Compact Cassette tape
The first compact cassette tapes were launched in 1962 by Philips, swiftly followed by the first dictation machine in 1963. Philips was unprepared for the popularity of their blank cassette tapes as they quickly became used across the world for use in the office, the home and in the bedroom for many wannabe singers. Cassette decks became widespread for home audio systems, cars as well as portable recorders. A major boost in popularity came with the invention of the Sony Walkman in 1979, which was a portable headphone only music device.
Compact Disc
Now famous TV footage shows the first CD’s available being heralded as so indestructible that you could spread jam on them. Marketed as a way of playing music with a previously unheard of clarity and the fact they – apparently – couldn’t be damaged. The invention of the CD in 1980 by the joint efforts of Sony and Phillips meant that the days of buying vinyl were very quickly numbered.
MP3 Player
From vinyl to cassette to CD, music had always been available as a visually stored item. You could hold the record as it was put on the deck or place the CD in the player. This all changed in 1989 when a patent was granted to German company Fraunhofer- Gesellschaft following their work into music compression. The first MP3 player was completed in 1997 (with a previous commercial disastrous attempt in 1995). The CD now found itself in the same situation as its musical predecessors when the first players were launched on the market.
Video Tape
Before the video tape, the only way to view modern films was as they were released and then the long wait – originally a number of years – before they would be televised for the first time. This often tied in with times such as Christmas when the new James Bond film would be scheduled.

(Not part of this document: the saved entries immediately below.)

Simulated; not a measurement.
{"series": "Mg clusters on bare cubic TaN(100), distorted", "what_changes": "the number of atoms", "about": "These values are gathered from the members' own records, and the series may have further members that aren't given here. A pair of members is compared in the methods that have both. The methods disagree on it if two put it in opposite orders, each by more than any stated margin, and it's otherwise too close to tell if one is within that margin. Signs are counted likewise. A percentage is null where the mean size is within the margin. Agreement between methods doesn't show that they're right.", "quantities": [{"quantity": "binding of the last atom, against a lone adatom, in eV", "methods_and_checks": ["Slab DFT in our DFT code, on the lowest flat and heaped clusters that a search with learned potentials and DFT found. Each semilocal method relaxed those, and any hybrid's or VASP's values are single points. A positive binding is a gain. A cluster is heaped if an atom sits on top of others, or stands over 1.2 Å above one and clearly further from the slab, so an upright one counts. Any other is called flat, and can be tilted, puckered or even three-dimensional. Either may be a saddle. This method missed our own marks against measurements. In r²SCAN+rVV10, dimers' binding on metals had a median error of 47% (0.09 eV; always guessing the measured median gives 34%), too strong in 6 of 14, with the right sign in 10 of 11 changes over 0.1 eV. Lone atoms' binding, nearly all on metals, had a median error of 26% (0.53 eV; always guessing the measured median gives 15%), too strong in 21 of 26, with the right sign in 48 of 62 changes over 0.1 eV. Whether the flat cluster of six is the lower gave the observed wetting in 50 of 59 pairs, and wrongly said 'wets' in 9 and 'does not wet' in 0, while guessing that metals alone are wetted gets 50. No nitride, silica or passivated face was among these."], "members": [{"member": "2 atoms", "note": "Its own record lists doubts.", "PBEsol": 0.55, "r²SCAN+rVV10": 0.57, "RPBE": 0.52}, {"member": "3 atoms", "note": "Its own record lists doubts.", "PBEsol": 0.62, "r²SCAN+rVV10": 0.65, "RPBE": 0.6}, {"member": "4 atoms", "note": "Its own record lists doubts.", "PBEsol": 0.44, "r²SCAN+rVV10": 0.36, "RPBE": 0.35}, {"member": "5 atoms", "note": "Its own record lists doubts.", "PBEsol": 0.58, "r²SCAN+rVV10": 0.58, "RPBE": 0.56}, {"member": "6 atoms", "note": "Its own record lists doubts.", "PBEsol": 0.94, "r²SCAN+rVV10": 0.97, "RPBE": 0.85}], "agreement": {"margin": 0.05, "all methods": {"on_each_member's_sign": {"agree": 5, "disagree": 0}, "on_each_pair's_order": {"agree": 8, "disagree": 0, "too_close_to_tell": 2}}, "r²SCAN+rVV10 against PBEsol": {"on_each_member's_sign": {"agree": 5, "disagree": 0}, "on_each_pair's_order": {"agree": 8, "disagree": 0, "too_close_to_tell": 2}, "mean_difference": 0.0, "mean_absolute_difference_as_percent_of_the_mean_size": 5.1, "mean_absolute_difference_in_changes_between_members_as_percent_of_their_mean_size": 23.4}, "RPBE against PBEsol": {"on_each_member's_sign": {"agree": 5, "disagree": 0}, "on_each_pair's_order": {"agree": 8, "disagree": 0, "too_close_to_tell": 2}, "mean_difference": -0.05, "mean_absolute_difference_as_percent_of_the_mean_size": 8.0, "mean_absolute_difference_in_changes_between_members_as_percent_of_their_mean_size": 19.6}}}, {"quantity": "energy per atom over the bulk metal, in eV", "methods_and_checks": ["Slab DFT in our DFT code, on the lowest flat and heaped clusters that a search with learned potentials and DFT found. Each semilocal method relaxed those, and any hybrid's or VASP's values are single points. A positive binding is a gain. A cluster is heaped if an atom sits on top of others, or stands over 1.2 Å above one and clearly further from the slab, so an upright one counts. Any other is called flat, and can be tilted, puckered or even three-dimensional. Either may be a saddle. This method missed our own marks against measurements. In r²SCAN+rVV10, dimers' binding on metals had a median error of 47% (0.09 eV; always guessing the measured median gives 34%), too strong in 6 of 14, with the right sign in 10 of 11 changes over 0.1 eV. Lone atoms' binding, nearly all on metals, had a median error of 26% (0.53 eV; always guessing the measured median gives 15%), too strong in 21 of 26, with the right sign in 48 of 62 changes over 0.1 eV. Whether the flat cluster of six is the lower gave the observed wetting in 50 of 59 pairs, and wrongly said 'wets' in 9 and 'does not wet' in 0, while guessing that metals alone are wetted gets 50. No nitride, silica or passivated face was among these."], "members": [{"member": "2 atoms", "note": "Its own record lists doubts.", "PBEsol": 0.2, "r²SCAN+rVV10": 0.2, "RPBE": 0.39}, {"member": "3 atoms", "note": "Its own record lists doubts.", "PBEsol": 0.09, "r²SCAN+rVV10": 0.08, "RPBE": 0.28}, {"member": "4 atoms", "note": "Its own record lists doubts.", "PBEsol": 0.07, "r²SCAN+rVV10": 0.09, "RPBE": 0.29}, {"member": "5 atoms", "note": "Its own record lists doubts.", "PBEsol": 0.04, "r²SCAN+rVV10": 0.05, "RPBE": 0.25}, {"member": "6 atoms", "note": "Its own record lists doubts.", "PBEsol": -0.04, "r²SCAN+rVV10": -0.04, "RPBE": 0.17}], "agreement": {"margin": 0.04, "all methods": {"on_each_member's_sign": {"agree": 3, "disagree": 0, "too_close_to_tell": 2}, "on_each_pair's_order": {"agree": 7, "disagree": 0, "too_close_to_tell": 3}}, "r²SCAN+rVV10 against PBEsol": {"on_each_member's_sign": {"agree": 3, "disagree": 0, "too_close_to_tell": 2}, "on_each_pair's_order": {"agree": 7, "disagree": 0, "too_close_to_tell": 3}, "mean_difference": 0.004, "mean_absolute_difference_as_percent_of_the_mean_size": 9.1, "mean_absolute_difference_in_changes_between_members_as_percent_of_their_mean_size": 13.2}, "RPBE against PBEsol": {"on_each_member's_sign": {"agree": 3, "disagree": 0, "too_close_to_tell": 2}, "on_each_pair's_order": {"agree": 7, "disagree": 0, "too_close_to_tell": 3}, "mean_difference": 0.204, "mean_absolute_difference_as_percent_of_the_mean_size": 231.8, "mean_absolute_difference_in_changes_between_members_as_percent_of_their_mean_size": 15.1}}}, {"quantity": "heaped less flat, for the whole cluster (positive if flat is lower), in eV", "methods_and_checks": ["Slab DFT in our DFT code, on the lowest flat and heaped clusters that a search with learned potentials and DFT found. Each semilocal method relaxed those, and any hybrid's or VASP's values are single points. A positive binding is a gain. A cluster is heaped if an atom sits on top of others, or stands over 1.2 Å above one and clearly further from the slab, so an upright one counts. Any other is called flat, and can be tilted, puckered or even three-dimensional. Either may be a saddle. This method missed our own marks against measurements. In r²SCAN+rVV10, dimers' binding on metals had a median error of 47% (0.09 eV; always guessing the measured median gives 34%), too strong in 6 of 14, with the right sign in 10 of 11 changes over 0.1 eV. Lone atoms' binding, nearly all on metals, had a median error of 26% (0.53 eV; always guessing the measured median gives 15%), too strong in 21 of 26, with the right sign in 48 of 62 changes over 0.1 eV. Whether the flat cluster of six is the lower gave the observed wetting in 50 of 59 pairs, and wrongly said 'wets' in 9 and 'does not wet' in 0, while guessing that metals alone are wetted gets 50. No nitride, silica or passivated face was among these."], "members": [{"member": "3 atoms", "note": "Its own record lists doubts.", "PBEsol": 1.3, "RPBE": 0.88}, {"member": "5 atoms", "note": "Its own record lists doubts.", "PBEsol": 0.64, "r²SCAN+rVV10": 0.7, "RPBE": 0.33}, {"member": "6 atoms", "note": "Its own record lists doubts.", "PBEsol": 1.03, "r²SCAN+rVV10": 1.15, "RPBE": 0.67}], "agreement": {"margin": 0.05, "all methods": {"on_each_member's_sign": {"agree": 3, "disagree": 0}, "on_each_pair's_order": {"agree": 3, "disagree": 0}}, "RPBE against PBEsol": {"on_each_member's_sign": {"agree": 3, "disagree": 0}, "on_each_pair's_order": {"agree": 3, "disagree": 0}, "mean_difference": -0.363, "mean_absolute_difference_as_percent_of_the_mean_size": 36.7, "mean_absolute_difference_in_changes_between_members_as_percent_of_their_mean_size": 16.7}, "r²SCAN+rVV10 against PBEsol": {"on_each_member's_sign": {"agree": 2, "disagree": 0}, "on_each_pair's_order": {"agree": 1, "disagree": 0}, "mean_difference": 0.09, "mean_absolute_difference_as_percent_of_the_mean_size": 10.8, "mean_absolute_difference_in_changes_between_members_as_percent_of_their_mean_size": 15.4}}}]}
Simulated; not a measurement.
{"formula": "Bi(HSeO3)(SeO3)", "space_group": "Cmc2_1", "property": "electric field gradients and quadrupole couplings", "method": {"name": "r²SCAN+rVV10", "program": "dft", "known_error": "In our tests on 74 crystals, 83 quadrupole couplings of various elements lay typically 10% from the measured ones, and within 25% four times in five, though small ones can be far off."}, "notes": ["The gradients are for atoms at rest. Vzz is the tensor's principal value of largest size. A coupling is the size of eQVzz/h, for the isotope's tabulated quadrupole moment Q (Stone, IAEA, INDC(NDS)-0833, 2021, and for Bi arXiv:2503.19488). A site's number counts its element's sites in the structure's order. The gradients are calculated with harder PAW data than usual, which can change the gradients at elements other than Bi by about a tenth.", "Spin–orbit coupling is left out, which can move the gradients at and beside Bi. In our tests it moved some heavy elements' by next to nothing, and Bi's in Bi₂Se₃ by over half.", "Our tests had no ²H. Where water or a CH₃, NH₃ or NH₄ group turns, a measured coupling is an average, and can be far smaller.", "The remaining notes are on the crystal's structure and ground state.", "Without spin–orbit coupling, a wide gap in r²SCAN+rVV10 of an oxide of Bi is typically within about 10% of the measured edge of absorption.", "With spin–orbit coupling a gap in r²SCAN+rVV10 is usually too narrow, so it needn't be nearer the real one than the gap without."], "caution": "Some of these results are doubtful; see the notes after them.", "structure": {"cell": {"a": 5.704, "b": 6.706, "c": 17.17}, "sites": [["Bi", "4a", 0, -0.0634, 0], ["H", "4a", 0, 0.2844, 0.2859], ["Se", "4a", 0, 0.3576, 0.1072], ["Se", "4a", 0, 0.5528, 0.3684], ["O", "4a", 0, 0.2602, 0.0119], ["O", "4a", 0, 0.4268, 0.2756], ["O", "8b", 0.2289, 0.4317, 0.4084], ["O", "8b", 0.2296, 0.4848, 0.5952]], "relaxed_in": "r²SCAN+rVV10", "starting_structure": "a calculated one from the Materials Cloud three-dimensional crystals database, as copied in the data set Massive Atomic Diversity"}, "values": {"sites": {"Bi": {"Vzz_1e21_V_per_m2": -40.9, "asymmetry": 0.13, "Vzz_axis": "towards a neighbouring O", "isotope": "209Bi", "quadrupole_coupling_size_MHz": 417, "highest_NQR_line_MHz": 69.4}, "H": {"Vzz_1e21_V_per_m2": 4.1, "asymmetry": 0.11, "isotope": "2H", "quadrupole_coupling_size_MHz": 0.283, "highest_NQR_line_MHz": 0.221}, "Se1": {"Vzz_1e21_V_per_m2": -36.4, "asymmetry": 0.28}, "Se2": {"Vzz_1e21_V_per_m2": -39.1, "asymmetry": 0.47}, "O1": {"Vzz_1e21_V_per_m2": 12.9, "asymmetry": 0.61, "isotope": "17O", "quadrupole_coupling_size_MHz": 8.01, "highest_NQR_line_MHz": 2.26}, "O2": {"Vzz_1e21_V_per_m2": -15.1, "asymmetry": 0.86, "isotope": "17O", "quadrupole_coupling_size_MHz": 9.37, "highest_NQR_line_MHz": 2.54}, "O3": {"Vzz_1e21_V_per_m2": 13.7, "asymmetry": 0.28, "isotope": "17O", "quadrupole_coupling_size_MHz": 8.46, "highest_NQR_line_MHz": 2.5}, "O4": {"Vzz_1e21_V_per_m2": 13.1, "asymmetry": 0.5, "isotope": "17O", "quadrupole_coupling_size_MHz": 8.11, "highest_NQR_line_MHz": 2.33}}}, "ground_state": {"method": "r²SCAN+rVV10", "program": "dft", "energy_above_hull_meV_per_atom": 49, "magnetic_order": "none"}, "notes_on_the_results": {"notes": ["Among the atoms of Bi, Vzz lies along 2 different directions.", "By Löwdin's projections, Bi's p orbital along the axis of Vzz holds 0.59 electrons, and the two across it 0.48 each on average. These counts move charge from anions to cations, so they compare only between sites with like neighbours, and to about 0.03 electron. In our tests an imbalance of under 0.2 electron followed the gradient poorly.", "Where the asymmetry is near 1, Vzz's sign and axis say little.", "The remaining notes are on the crystal's structure and ground state.", "The crystal's relaxation moved far from the starting structure.", "Another structure of this formula, in space group Cc, lies 22 meV per atom below the crystal."]}, "run_times": {"this_property": ["r²SCAN+rVV10 single point with electric field gradients (20 atoms, 144 k-points, 800 eV cutoff): 24 s on 16 vCPUs (AMD EPYC).", "r²SCAN+rVV10 single point (20 atoms, 144 k-points): 18 s on 16 vCPUs (AMD EPYC).", "Together these used 11 vCPU-minutes."]}}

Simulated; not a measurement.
{"formula": "CaCuO2", "space_group": "Cmcm", "property": "lattice thermal conductivity", "of": {"temperature_K": 300}, "method": {"name": "the phonons' Boltzmann equation with three-phonon, four-phonon and isotope scattering but none by spins, and wave-like tunnelling between branches, on forces from r²SCAN", "program": "The DFT code, phono3py 4.13 and FourPhonon 1.3, with our own scripts for the force constants", "known_error": "In our test of r²SCAN near 300 K on 44 crystals that are bonded in three dimensions, it lay typically 13% above single crystals' measured values and 50% above polycrystals', and one in ten was off by a factor of 2. None of those was a metal or a magnet, or held hydrogen."}, "notes": ["The crystal is taken as perfectly ordered, and any mixing of its elements on one kind of site, as in a solid solution, would usually lower the conductivity, and greatly if their masses differ widely.", "The conductivity is a mean over directions, for the perfect lattice as it is at 0 K, whether or not that survives to this temperature.", "The force constants were fitted to the forces in 68 randomly displaced supercells, with Born charges found by perturbation theory with PBEsol+U, on the crystal as relaxed in that, with a U of 7 eV on Cu.", "The strongest bonds set the cubic forces' share, which says little of a loosely held atom.", "The carriers' medians are weighted by the heat that each mode carries, and that of the free path needn't be the product of the other two. These medians follow whichever modes still carry the heat, so more scattering can raise them.", "The carriers' speed along a direction is only its part that way, and the figures that name no direction are of the mean.", "Branches are counted from the lowest at each wavevector.", "The phonons' mesh has 1,326 wavevectors, and a listed mode's share of the heat is that of all its equivalent wavevectors together. The modes nearest Γ also stand for the longer waves that the mesh misses, so their shares, and those of the lowest frequencies, depend on the mesh.", "Tunnelling between branches is in the conductivity, and is left out of the shares of the heat and of the medians.", "An element's sites are numbered in the order in which the structure lists them.", "The heat capacity and the diffusivity too are the vibrations' alone.", "Wavevectors q are in the reciprocal axes of the conventional cell. After ≡ comes the shortest equivalent one.", "The remaining notes are on the crystal's structure and ground state.", "r²SCAN can choose the wrong magnetic order, or give one to a crystal that really has none."], "caution": "The crystal's structure or ground state is in some doubt; see the notes after the results.", "values": {"conductivity_W_per_m_K": 7.4, "conductivity_by_axis_W_per_m_K": {"a": 5.2, "b": 6.5, "c": 10}, "isotopically_pure_conductivity_W_per_m_K": 7.5, "conductivity_in_100_nm_grains_W_per_m_K": 5.4, "conductivity_by_axis_within_one_100_nm_grain_W_per_m_K": {"a": 4.2, "b": 4.3, "c": 7.7}, "frequency_below_which_heat_is_carried_in_100_nm_grains_cm-1": {"50%": 115, "90%": 283}, "percent_of_heat_by_the_lowest_three_branches_in_100_nm_grains": 55, "lattice_thermal_diffusivity_mm2_per_s": 2.7, "isochoric_heat_capacity_MJ_per_m3_K": 2.73, "heat_carriers": {"median_free_path_nm": 19, "median_speed_km_per_s": 3.9, "median_lifetime_ps": 4.9, "percent_of_heat_capacity_that_carries_half_the_heat": 1.3}, "heat_carriers_along_the_best_direction": {"median_speed_km_per_s": 3.8, "median_lifetime_ps": 4.2, "percent_of_heat_capacity_that_carries_half_the_heat": 0.83}, "heat_carriers_along_the_worst_direction": {"median_speed_km_per_s": 2.3, "median_lifetime_ps": 3.6, "percent_of_heat_capacity_that_carries_half_the_heat": 1.8}, "frequency_below_which_heat_is_carried_cm-1": {"50%": 87, "90%": 256}, "percent_of_heat_by_frequency_cm-1": {"0 to 50": 23, "50 to 100": 33, "100 to 150": 17, "150 to 200": 9, "200 to 250": 7, "250 to 300": 4, "300 to 350": 2, "over 350": 4}, "percent_of_heat_by_branch": {"1": 16, "2": 29, "3": 21, "4": 9, "5": 2, "6": 2, "7 to 24": 20}, "modes_that_carry_the_most_heat": [{"branch": 2, "at": "q = (0, 0, 1/13)", "equivalent_wavevectors": 2, "frequency_cm-1": 31, "speed_km_per_s": 4.7, "lifetime_ps": 130, "percent_of_heat": 4.9}, {"branch": 2, "at": "q = (0, 1/3, 0)", "equivalent_wavevectors": 2, "frequency_cm-1": 34, "speed_km_per_s": 4.8, "lifetime_ps": 110, "percent_of_heat": 4.5}, {"branch": 3, "at": "q = (1/17, 1/3, 1/13)", "equivalent_wavevectors": 8, "frequency_cm-1": 82, "speed_km_per_s": 7.6, "lifetime_ps": 8.5, "percent_of_heat": 2.5}, {"branch": 1, "at": "q = (1/17, 0, 1/13)", "equivalent_wavevectors": 4, "frequency_cm-1": 34, "speed_km_per_s": 4.4, "lifetime_ps": 47, "percent_of_heat": 2.5}, {"branch": 3, "at": "q = (0, 1/3, 1/13)", "equivalent_wavevectors": 4, "frequency_cm-1": 81, "speed_km_per_s": 8.1, "lifetime_ps": 12, "percent_of_heat": 2.4}, {"branch": 3, "at": "q = (1/17, 1/3, 0)", "equivalent_wavevectors": 4, "frequency_cm-1": 60, "speed_km_per_s": 7.4, "lifetime_ps": 11, "percent_of_heat": 1.7}, {"branch": 3, "at": "q = (0, 1/3, 0)", "equivalent_wavevectors": 2, "frequency_cm-1": 57, "speed_km_per_s": 8.0, "lifetime_ps": 13, "percent_of_heat": 1.6}, {"branch": 3, "at": "q = (1/17, 0, 0)", "equivalent_wavevectors": 2, "frequency_cm-1": 32, "speed_km_per_s": 5.2, "lifetime_ps": 36, "percent_of_heat": 1.4}], "heat_capacity_weighted_anharmonic_linewidth_percent_of_frequency": 2.9, "cubic_forces_at_classical_thermal_displacements_percent_of_harmonic": 17, "four_phonon_percent_of_heat_carrying_phonons_scattering": 9, "tunnelling_percent_of_conductivity": 5}, "structure": {"cell": {"a": 3.304, "b": 15.786, "c": 3.823}, "sites": [["Ca", "4c", 0, 0.1718, 0.25], ["Cu", "4c", 0, 0.4374, 0.25], ["O", "4c", 0, 0.3168, 0.25], ["O", "4c", 0, 0.5591, 0.25]], "relaxed_in": "r²SCAN", "starting_structure": "a calculated one from the Alexandria database"}, "ground_state": {"method": "r²SCAN", "program": "dft", "energy_above_hull_meV_per_atom": 19, "magnetic_order": "antiferromagnetic"}, "notes_on_the_results": {"notes": ["The forces are those of the antiferromagnetic state that was calculated, at 0 K. Its spins then have less symmetry than the crystal, so the fit averages the force constants over their domains, and misses the harmonic forces by 2.2%. Heat that the spins carry is left out, and so is their scattering of phonons. That scattering would lower the lattice's part, above all where the spins are disordered. In our test at 300 K, MnF₂, MnO and MnTe, and NiO and Fe₂O₃ with a U, came out at 0.7 to 1.4 times their measured conductivities, but Cr₂O₃ at 3.4 times.", "The conductivity would be 11% higher without four-phonon scattering, and 1% lower in the relaxation-time approximation.", "Our own correction for the longest sound waves, which phono3py's mesh samples poorly, gives 11% of the conductivity.", "The grains' walls are taken to scatter every phonon. The conductivity in grains includes 0.41 W/(m K) of tunnelling, which was calculated again with the walls' scattering added to the modes' widths. The values by axis within one grain include tunnelling.", "Tunnelling isn't calculated again for the mean values without four-phonon scattering and with one isotope of each element, but is held at 0.41 W/(m K).", "By the fitted force constants, the lowest optical mode at Γ is 97 cm⁻¹, moving the atoms mostly along a, with 59% of its kinetic energy on Cu, 21% on Ca and 20% on O (11% on O1); and the lowest mode of the waves that double the cell, at the zone-boundary point q = (1, 0, 0) ≡ (0, 1, 0), is 36 cm⁻¹, moving the atoms mostly along a, with 35% of its kinetic energy on Cu, 33% on Ca and 32% on O (26% on O1). Under 40 cm⁻¹ the fit can be off by tens of cm⁻¹, and can hide a weak instability. A mode can be low because its atoms are heavy, so these shares needn't show which atom is held most loosely.", "A separate calculation of its harmonic spectrum, by frozen waves, found no imaginary mode at its own wavevectors.", "The remaining notes are on the crystal's structure and ground state.", "Another structure of this formula, one from the Materials Project in space group P4/mmm, lies 11 meV per atom below the crystal.", "Without a U, the gap in r²SCAN of a compound with moments on an open d shell can be several times too narrow."]}, "run_times": {"this_property": ["Drawing of randomly displaced supercells: 1 s on 4 vCPUs (AMD EPYC).", "r²SCAN single point, 72 runs (spin-polarised): from 15 s (48 atoms, 12 k-points) to 1.8 min (80 atoms, 18 k-points) on 16 vCPUs (AMD EPYC), summing to 47 min.", "PBEsol+U single point, 4 runs (16 atoms, spin-polarised): from 8 s (32 k-points, light settings) to 16 s (60 k-points) on 4 vCPUs (AMD EPYC), summing to 48 s.", "PBEsol+U single point (16 atoms, 216 k-points, spin-polarised): 18 s on 16 vCPUs (AMD EPYC).", "PBEsol+U search for the lowest filling of the orbitals, 2 runs (16 atoms, spin-polarised, light settings): 6 s (18 k-points) and 9 s (12 k-points) on 4 vCPUs (AMD EPYC).", "PBEsol+U relaxation (16 atoms, 60 k-points, spin-polarised, 5 steps): 15 s on 16 vCPUs (AMD EPYC).", "PBEsol+U single point with band energies, 3 runs (16 atoms, 216 k-points, spin-polarised): from 18 s (bands at 15 k-points) to 39 s (bands at 172 k-points) on 16 vCPUs (AMD EPYC), summing to 78 s.", "PBEsol+U DFPT permittivity and Born charges with their ground state (16 atoms, 90 k-points, 480-point k-mesh for the field's response in a reduced basis, spin-polarised): 6.0 min on 32 vCPUs (AMD EPYC).", "phono3py and FourPhonon, phonon Boltzmann transport with three-phonon scattering and randomly sampled four-phonon processes, after a fit of force constants to given forces (8 atoms, 1,326 three-phonon q-points): 3.9 min on 16 vCPUs (Intel Xeon).", "Together these used 17 vCPU-hours."]}}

The invention of the video tape in 1951 was originally used by television companies and the first commercially available machine in 1956 cost an eye- watering £30,000. It wasn’t until 1971 that the first machines were seen in stores when they were launched by Sony.
Betamax and Philips tried to break into the video player market in the 1980s but were quickly outnumbered in terms of sales by those wanting VHS machines due to the availability of new films at the local video rental shop.
DVD
The DVD represents the second generation of compact-disc (CD) technology. Like a CD drive, a DVD drive uses a low-power laser to read digitized (binary) data that have been encoded onto the disc in the form of tiny pits. Because it uses a digital format, a DVD can store any kind of data, including movies, music, text, and graphical images. DVDs are available in single- and double-sided versions, with one or two layers of information per side. Single-sided DVDs have become standard media for recorded motion pictures, largely replacing videotape in the home market. A double-sided, dual-layer version can store about 30 times as much information as a standard CD. DVDs are made in a ROM (read-only memory) format as well as in erasable (DVD-E) and recordable (DVD-R) formats. Though DVD players can usually read CDs, CD players cannot read DVDs. It is expected that DVDs will eventually replace CDs, especially for multimedia workstations.